Saturday, 31 October 2015

Sonnet 116 by William Shakespare

Sonnet 116                                                                                       William Shakespeare

William Shakespeare, the greatest English poet and dramatist was born at Stratford-upon-Avon in England. He has written 36 plays and 154 sonnets in his short span of life. This sonnet is about true love. A sonnet is a poem of fourteen lines in rigid metrical pattern and rhyme scheme. The poet uses a metaphor – a beacon or guiding star to bring out the nature of ‘true love’.
The poet says that he does not wish to put obstacles to the marriage of true lovers. True love is always unchangeable and un-removable. It is an ever-fixed mark. If one loves another, and the love is genuine, no one can destroy their love for each other. The poet compares true love to a light house giving light to the mariners at sea in ancient times. Similarly in every human life which is a voyage in the violent sea of the world, love acts as the beacon or guiding star giving happiness and purpose of life.
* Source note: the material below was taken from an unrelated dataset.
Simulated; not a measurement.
{"formula": "NaZnSbS3", "space_group": "P2_1/m", "property": "Bader charges", "method": {"name": "r²SCAN+rVV10, with Bader's analysis of the density", "program": "our DFT code", "known_error": "In our tests on over 100 crystals, our DFT code's and VASP's mean charges of an element differed by 0.01 e in the median, and by about 0.3 e at most, in perchlorates, where our DFT code's match a calculation with all the electrons."}, "notes": ["Sites are numbered by element in the order of the structure's list, and are given only where an element's atoms differ by 0.05 e or more.", "A Bader charge is not an oxidation state: in a salt it's usually smaller, and in an alloy it also counts how the atoms share the space.", "Our own script averages the atoms' charges, and gives any maximum of the density on a bond between two like atoms of a non-metal or metalloid to those atoms.", "The values leave out spin–orbit coupling.", "The remaining notes are on the crystal's structure and ground state.", "The gap in r²SCAN+rVV10 is typically 20 to 30% too narrow, by our tests."], "values": {"mean_charges_e": {"Na": 0.87, "Zn": 0.94, "Sb": 1.27, "S": -1.03}, "charges_of_unlike_sites_e": {"S1": -1.14, "S2": -1.01, "S3": -0.94}, "mean_basin_volumes_Å3": {"Na": 10.1, "Zn": 13.5, "Sb": 23.3, "S": 32.3}}, "structure": {"cell": {"a": 7.812, "b": 3.847, "c": 10.318, "beta": 98.09}, "sites": [["Na", "2e", 0.2537, 0.25, 0.2503], ["Zn", "2e", 0.6098, 0.25, 0.0888], ["Sb", "2e", 0.1487, 0.25, 0.6431], ["S", "2e", 0.5452, 0.25, 0.8582], ["S", "2e", 0.8396, 0.25, 0.5666], ["S", "2e", 0.8936, 0.25, 0.1874]], "relaxed_in": "r²SCAN+rVV10", "starting_structure": "a calculated one from the Alexandria database"}, "ground_state": {"method": "r²SCAN+rVV10", "program": "our DFT code", "energy_above_hull_meV_per_atom": 97, "magnetic_order": "none"}, "notes_on_the_results": {"notes": ["The basins leave out 6% of the cell, where the density is under 0.001 electrons per bohr³."]}, "run_times": {"this_property": ["Our DFT code, r²SCAN+rVV10 single point with Bader charges (12 atoms, 120 k-points): 34 s on 16 vCPUs (Intel Xeon)."]}}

True love is so precious that one cannot calculate its value. Again true love is ever lasting. It is not a fool of Time which destroys every thing in the world. Time is personified as a destroyer with a sickle in his hand and he makes ugly and old the beautiful rosy lipped girls and handsome young boys and finally they are all killed by Time. But time cannot destroy true and it lasts till the end of the world.

In the end of the sonnet Shakespeare declares that if any one disproves his statement of true love, he will stop writing and he can say that one man has ever loved.